Red's two-drop legendary slot competes against bodies that just attack on turn three, and Wingnut doesn't: a 1/2 that needs a second creature to enter before it can profitably swing is asking a medium-speed format to do specific work. The work is tempo, and when it gets done the swings are real.
The home is Mardu Sacrifice and RW Aggro, both leaning on cheap creature density and the Food subtheme to refill turn after turn. A turn-three sequence of Wingnut plus any one-drop ally hands you a hasted attacker that gives the rest of your team +1/+0 on the swing: the difference between a 2/2 bouncing off the format's 2/3s and trading up into them. The two archetypes want it for opposite reasons, though. RW Aggro values the haste mode to convert the body the turn it lands; Mardu Sacrifice cares more about the anthem trigger stacking on a wide board it was going to rebuild anyway. UR Sneak wants it less than it looks: that deck's evasion is already priced into its threats, so a body that needs board context before it can attack fights the archetype's curve rather than extending it.

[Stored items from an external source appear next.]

trigonal Mg6VGa6CuRh4 (P-3m1) by ML-r2SCAN meta-GGA -> interband ε2 at 3 eV 13
cubic ScNiRuSn (F-43m) by ML-r2SCAN meta-GGA -> interband ε2 at 3 eV 15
Predictions of a model fitted to DFT for possibly hypothetical materials (not calculations):

We ran ML-r²SCAN on NiTm2Te4 in C2/m, monoclinic and found that its Fermi-level density of states is 0.199 per eV per atom. We ran ML-r²SCAN on Y2MgRh4Si3 in P-4m2 and found that its Fermi-level density of states is 0.587 per eV per atom. When BaMgNi2Au2 in P-3m1, trigonal is calculated with ML-r²SCAN, the Fermi-level density of states is 0.526 per eV per atom. When CuRhGe2 in P4/mmm, tetragonal is calculated with ML-r²SCAN, the Fermi-level density of states is 0.366 per eV per atom.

Within ML-r²SCAN, the (011) surface of PaNb2In2BO12 [C2/c] is found to have an ionization potential of 7.29 eV.
The (010) surface plane of SbB15Se16 [Cm, no. 8] was studied in ML-r²SCAN+rVV10, where its ionization potential equals 5.16 eV.
The (010) surface plane of ReKO4 [Pbcn, no. 60] was studied in ML-r²SCAN+rVV10, where its ionization potential equals 7.83 eV.
The (0001) surface plane of LiKSeO3 [P-3, no. 147] was studied in ML-r²SCAN, where its ionization potential equals 4.74 eV.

Within ML-r2SCAN, Li2PtCuGa4 (Amm2, No. 38) is found to have an Im ε_inter at ħω = 0.75 eV of 43.5. La2MgPd3Ge4 (P-4m2, No. 115) was studied in ML-r2SCAN, where its Im ε_inter at ħω = 0.75 eV equals 35.0. Within ML-r2SCAN, BaLa3Pd (Amm2, No. 38) is found to have an Im ε_inter at ħω = 0.75 eV of 52. Within ML-r2SCAN, NbHfP2 (P63/mmc) is found to have an Im ε_inter at ħω = 0.75 eV of 27.1. Within ML-r2SCAN, Er3NiAl (Pnma, No. 62) is found to have an Im ε_inter at ħω = 0.75 eV of 46.9. Within ML-r2SCAN, Mg2Rh5Mo2Sb (P4/mbm) is found to have an Im ε_inter at ħω = 0.75 eV of 46.0. Within ML-r2SCAN, Ca4PdPt (P4/mmm, No. 123) is found to have an Im ε_inter at ħω = 0.75 eV of 25.2. Within ML-r2SCAN, Sr2Mg3Sc (R-3m, No. 166) is found to have an Im ε_inter at ħω = 0.75 eV of 49.5. Within ML-r2SCAN+rVV10, SrAg4Ga2 (I4/mmm, No. 139) is found to have an Im ε_inter at ħω = 0.75 eV of 42.9. Ac4Pm4Te4P3Se (Pbam, No. 55) was studied in ML-r2SCAN, where its Im ε_inter at ħω = 0.75 eV equals 14.7. Within ML-r2SCAN, Ta5VCo4 (P4/mmm) is found to have an Im ε_inter at ħω = 0.75 eV of 41.5. MgPd8Sn2 (Immm) was studied in ML-r2SCAN, where its Im ε_inter at ħω = 0.75 eV equals 45.2.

Pick band sits P1P6 to P1P8 in red, climbing to P1P4 once you've committed to a token or recursion shell that guarantees the Alliance trigger every turn. The punishers are the format's standard two-mana answers: Stomped by the Foot kills it on sight, and Grounded for Life snipes it the turn after it attacks, when it is already tapped and cheaper to remove. The payoff for protecting it is the attack trigger compounding with Bespoke Bō or a hasted second wave: three bodies become lethal a full turn ahead of where the curve says they should.
Maindeck in any creature-flood red deck, a non-starter on a stalled board where nothing else enters. The low going rate on this card reads correctly for a deck taking Wingnut as a generic two-drop; it reads too low for a deck built to feed it.